Spot gold fell 1.55% to $4,126.45 an ounce by 06:42 ET
(10:42 GMT). U.S. Gold Futures slipped 1.63% to $4,142.10.
The yellow metal rose 0.7% in the previous session
overoptimism about U.S.-Iran peace talks.
The US
Dollar Index held near a 13-month high touched last week. The greenback has drawn support from a
hawkish shift at last week’s Federal Reserve meeting, the first chaired by
Kevin Warsh. While policymakers left
interest rates unchanged at 3.50%-3.75%, updated projections showed growing
support for at least one rate increase before year-end. Futures markets are now pricing about a
90% probability of a rate hike in December, with some investors even
anticipating more than one increase as policymakers remain focused on inflation
risks.
A stronger
dollar makes gold more expensive for holders of other currencies, while higher
interest rates reduce the appeal of bullion because it pays no interest. Investor attention also remained on
diplomatic efforts between Washington and Tehran. The U.S. has granted a 60-day
sanctions waiver on some Iranian oil sales following initial talks in
Switzerland, while U.S. officials described the discussions as
constructive. While gold is
traditionally viewed as a safe-haven asset during periods of geopolitical
turmoil, investors have increasingly focused on the inflationary consequences
of the Iran conflict.
The war
drove oil prices sharply higher earlier this year, raising concerns that
energy-driven inflation could force central banks to maintain restrictive
monetary policy for longer.

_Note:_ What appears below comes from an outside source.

Computed values

tetragonal AlPt$_8$ (space group No. 139), temperature: 1000 | self-consistent phonons (a learned potential corrected by r2SCAN, on DFT's structure as the potential relaxed it when warm) | lowest static frequency in the superlattice at 1000 K by SCPH in a potential corrected to r2SCAN 31 cm⁻¹ | static frequency of the softest mode that doubles the cell at 1000 K by SCPH in a potential corrected to r2SCAN 42 cm⁻¹ | static frequency of the lowest optical mode at Γ at 1000 K by SCPH in a potential corrected to r2SCAN 75 cm⁻¹ | anharmonicity σ, with zero-point motion, at 1000 K by SCPH in a potential corrected to r2SCAN 0.38 | volume at 1000 K by SCPH in a potential corrected to r2SCAN 15.49 Å³ per atom | vibrational free energy at 1000 K by SCPH in a potential corrected to r2SCAN -450.6 meV per atom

Investors
also await U.S. Personal Consumption Expenditures (PCE) inflation data due on
Thursday, the Fed’s preferred price gauge.
Among other precious metals, silver prices slipped 4.3% to $62.29 per
ounce, while platinum fell 2.6% to $1,639.60/oz.
Benchmark
Copper Futures on the London Metal Exchange dipped 1.2% to $13,486.33 a ton,
while U.S.Copper Futures declined 2.3% to $6.22 a pound.